───── Extracted text ─────

To allow advertisers to specify the race of desired respondents in personal ads may
impede racial integration both practically and symbolically. Practically, when advertisers
seek respondents of the same race, (31) there is a reduced
likelihood of cross-racial interaction. That is, when a white person advertises for a
white companion, there is little chance that the advertisement will result in a
black-white union. In contrast, ads that lack signifiers increase the potential for
black-white interaction; this potential for increased interaction may, in turn, increase
integration both socially and residentially.
Admittedly, the above analysis is hypothetical, and the impact of personal ads on human
behavior is unclear. Racial signifiers may prevent one interracial relation or one hundred
or one thousand. Regardless of their actual effect, however, there is an invidious
symbolic effect. The use of signifiers indicates that race is important enough to the
advertiser to include it in her list of desired characteristics. Such inclusion emphasizes
the significance of race and implicitly condones the notion that race should be relevant
in relationships. (32) The perpetuation of this belief
ensures a racially stratified society. (33)
Racial signifiers do not simply convey the message that race is relevant. Because the
majority of ads that use racial signifiers are those in which advertisers seek members of
the same race, the subtext of this "race is relevant" message is often that
same-race unions are ideal, which in turn perpetuates the belief that whites should be
with whites, blacks with blacks, Asian-Americans with Asian-Americans, and so on. This
vision again reduces potential cross-racial interaction and contributes to increased
racial division. Moreover, this belief is not restricted to the context of intimate
relations, but is replicated in other areas. (34)

─────

» Directions for this task:
Use the text on racial signifiers in personal ads to answer these:
(a) What do ads that lack signifiers increase the potential for?
(b) Which kind of effect do racial signifiers have regardless of their actual effect?
(c) In the majority of ads that use racial signifiers, whom do the advertisers seek?

───── Information shown ─────

DFT results

Formula, Space group, Functional, Remark, Result, lab value
monoclinic Sc6Si2AsSe3, #12, DFT (r2SCAN), -, absorption of a small sphere in water (400 to 700 nm) 16 μm²/μm³; absorption of a small sphere in water (700 to 1350 nm) 5.6 μm²/μm³, -
triclinic C11H11FN2OS, #2, r2SCAN+rVV10, -, hole mass (at 16° from b) 14 m_e; hole mass (at 20° from the normal to the bc plane) 36 m_e, -
monoclinic Sr7Mn4O15, #14, hybrid DFT (HSE06), -, sizes of the largest moments within atomic spheres (Mn) 2.52 μB, -
cubic CrFe4Pd, #216, DFT (r2SCAN), "metallic, and in good metals electrons carry most of the heat", bulk over shear modulus 1.64; longitudinal sound speed 5.71 km/s; transverse sound speed 3.32 km/s; mean sound speed 3.68 km/s; Debye temperature 466 K; minimum lattice thermal conductivity 1.2 W/(m K), -
C26H22Br2N2O2, P-1, r2SCAN+rVV10, -, volume 9.9 Å³ per atom, -
Pd4SnSi3, Pm, DFT (r2SCAN), -, resistivity times mean free path along worst axis 18.8 ×10⁻¹⁶ Ω m², -
cubic YbNiCu4, #216, DFT (r2SCAN), -, formation energy -0.07 eV per atom, -
orthorhombic ordered In1.5Ga0.5Sn, #65, DFT (r2SCAN), -, interband ε2 (0.5 eV) 111; interband ε2 (0.75 eV) 74; interband ε2 (1 eV) 47; interband ε2 (1.25 eV) 43; interband ε2 (1.5 eV) 46; interband ε2 (2 eV) 27, -
rhombohedral In3Te4, #166, r2SCAN+rVV10, -, shear modulus 16.7 GPa; Young's modulus 43.1 GPa; Poisson ratio 0.29; density 6.55 g/cm³; hydrostatic bulk modulus 31.4 GPa; universal anisotropy index 0.84, -
tetragonal Ca2As, #139, r2SCAN+rVV10, -, elastic constant (C11) 78.5 GPa; elastic constant (C12) 12.1 GPa; elastic constant (C13) 21.7 GPa; elastic constant (C33) 123 GPa; elastic constant (C44) 33.5 GPa; elastic constant (C66) 36.8 GPa, -
Ti4ZnSnN2, P-6m2, DFT (r2SCAN), -, formation energy -1.14 eV per atom, -
monoclinic ordered Au3In0.5Al0.5, #12, DFT (r2SCAN), -, mean Bader charge (Au) -0.48 e; mean Bader charge (In) 0.92 e; mean Bader charge (Al) 1.96 e, -
Zr2Ti3Ir, R-3m, DFT (r2SCAN), -, shear modulus 57.4 GPa; Young's modulus 152 GPa; Poisson ratio 0.32; density 7.83 g/cm³; hydrostatic bulk modulus 141 GPa; universal anisotropy index 0.37, -
trigonal ZnUSbO6, #163, r2SCAN+U, -, electron mass (in the ab plane) 2.6 m_e; electron mass (along c) 1.8 m_e, -
cubic TaNiIrAl, #216, DFT (r2SCAN), -, plasma frequency 2.88 eV; rms Fermi velocity 2.73 ×10⁵ m/s; resistivity times mean free path 17.2 ×10⁻¹⁶ Ω m²; spin polarisation of current -71 %, -
KMoCl5, C2/c, r2SCAN+U+rVV10, -, electron effective mass 3.90 electron masses, -
monoclinic Ba2RuOF6, #9, DFT (r2SCAN), -, field gradient Vzz (Ru) -3.05 ×10²¹ V/m²; field gradient's asymmetry (Ru) 0.71; quadrupole coupling size (Ru) 34.0 MHz; highest NQR line (Ru) 9.42 MHz; field gradient Vzz (O) -4.19 ×10²¹ V/m²; field gradient's asymmetry (O) 0.13, -
hexagonal GdYAl6, #187, DFT (r2SCAN), -, mean Bader charge (Gd) 1.22 e; mean Bader charge (Y) 1.44 e; mean Bader charge (Al) -0.44 e, -
orthorhombic MgNiCl4, #74, r2SCAN+U, -, energy above hull 8 meV/atom; density 2.89 g/cm³, -
tetragonal Ti2Ni9In, #123, DFT (r2SCAN), -, resistivity times mean free path along worst axis 30.3 ×10⁻¹⁶ Ω m²; spin polarisation of current -7 %, -
tetragonal FrEuSb, #129, r2SCAN+rVV10, -, site moments (Eu) 6.92 μB; site moments (Sb) -0.07 μB, -
cubic ScMgAgGa, #216, DFT (r2SCAN), -, permittivity at 633 nm (ε1) -1.1; permittivity at 633 nm (ε2) 13, -
trigonal Hg3HfSe2Cl6, #164, r2SCAN+rVV10, -, volume 28.4 Å³ per atom, Hg3HfSe2Cl6 (P21/c): volume 27.10 Å³/atom (diffraction)
monoclinic Mn2Au5, #12, DFT (r2SCAN), -, states at the Fermi level 0.25 per eV per atom, -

─────

» The answer:
(a) Black-white interaction.
(b) An invidious symbolic effect.
(c) Members of the same race.